Rally on Sunday, Sell on Monday
By Charles Krome
There are plenty of good reasons why Ford has reclaimed its place as one of the top automakers in the U.S., but one that sometimes gets short shrift is the company’s efforts to unify its global product offerings. So going forward, instead of having to spend the resources needed to support two entirely separate Focus lines, one in the U.S. and one in Europe, the company is going to take advantage of the economies of scale that come with building just one.
Unsurprisingly, the practical effect of this will be that many of the U.S. Fords will be replaced with their European counterparts—not the other way around.
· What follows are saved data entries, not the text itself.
Estimates, from a fitted model

ML-estimated band gap [eV]:
Zn2AsN3 is 2.8
Cmc2_1 SmGdBa2Te5 is 1.2
Y2Se3 is 2.2
GaBi0.08As0.92 is 0.9
Tb0.95Nd0.05H3O3 is 5.5
PdI4O2 is 0.9
LuBiO2N is 1.6
P2_1/m Nd2ZrCuO6 is 2.1
EuCd0.8Zn0.2GeSe4 is 2.2
Ni0.16TaIn0.84O4 is 4.3
Hf3C0.04N3.96 is 1.9
CuLu2O4 is 1.6
Rb2PdCl4 is 1.9
KTe1.58Al0.42O6 is 2.4
PNa2I3O11 is 3.9
Ba2Ir2S3O2 is 1.2
Na3In3Ag4Sn2Se12 is 1.6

It actually started when Ford began importing the Transit Connect, and we’ll soon see the European Fiesta introduced on our shores, followed by the European Focus.
What’s especially interesting is that not only will the Blue Oval be assembling and selling these Euro-style products here, but it will also start throwing its weight behind the Euro-style motorsport in which these vehicles are famous for competing: Rallying.
It’s a very big deal overseas, where winning the World Rally Championship is about on par with winning the Formula 1 Championship. (That’s not much of a coincidence, of course, when you realize they’re both run by the same governing body, the FIA.) And it just so happens that Ford has been a very big deal in the WRC, winning the manufacturer’s title in 2006 and 2007 with the Focus.
The Fiesta is the Ford of choice in the WRC today, and through seven rallies, Fiesta drivers sit 3 and 4 in the standings, with three Fiesta-based teams in the top five of the manufacturer’s rankings.
More importantly for Ford’s success in America, Ken Block, one of the country’s best and best-known rally drivers, switched from Subaru to the Fiesta for this year. Now, unless you’re already a member of U.S. rallying intelligentsia or a big-time skateboarding fan—Block also cofounded DC Shoes, a company that makes high-end gear for elite skaters and other extreme athletes—he may not be on your radar screen. But as a quick visit to Google will show you, he’s a major force in the extreme sports world and his endorsement of the Fiesta could go a long way to polishing its reputation among young U.S. buyers, especially guys.
That’s where Ford’s bid to increase exposure for its rallying efforts in the U.S. comes in. The old “win on Sunday, sell on Monday” business, the usual explanation for automakers’ involvement in NASCAR, was originally based on the fact that the NASCAR race cars used to be so similar to what people could find on dealership lots—that’s why they were called “stock” cars. Today, that relationship has gotten a bit on the tenuous side.
Rally cars, on the other hand, at least share the same basic body shell as their production counterparts, and sometimes much more. Plus there’s no good way to “play” NASCAR out in the real world, while anyone can imagine being Ken Block just by tearing down a gravel road. Kind of like this one, which almost makes one giggle while watching Mr. Block on a shakedown run over dirt roads in his WRC Fiesta.
True, U.S. sports fans haven’t exactly embraced other popular international sports—quickly now, who played in this year’s World Cup final?—but I’m hoping Ford follows in the footsteps of one of Michigan’s most famed old-school rallies and decides to Press on Regardless.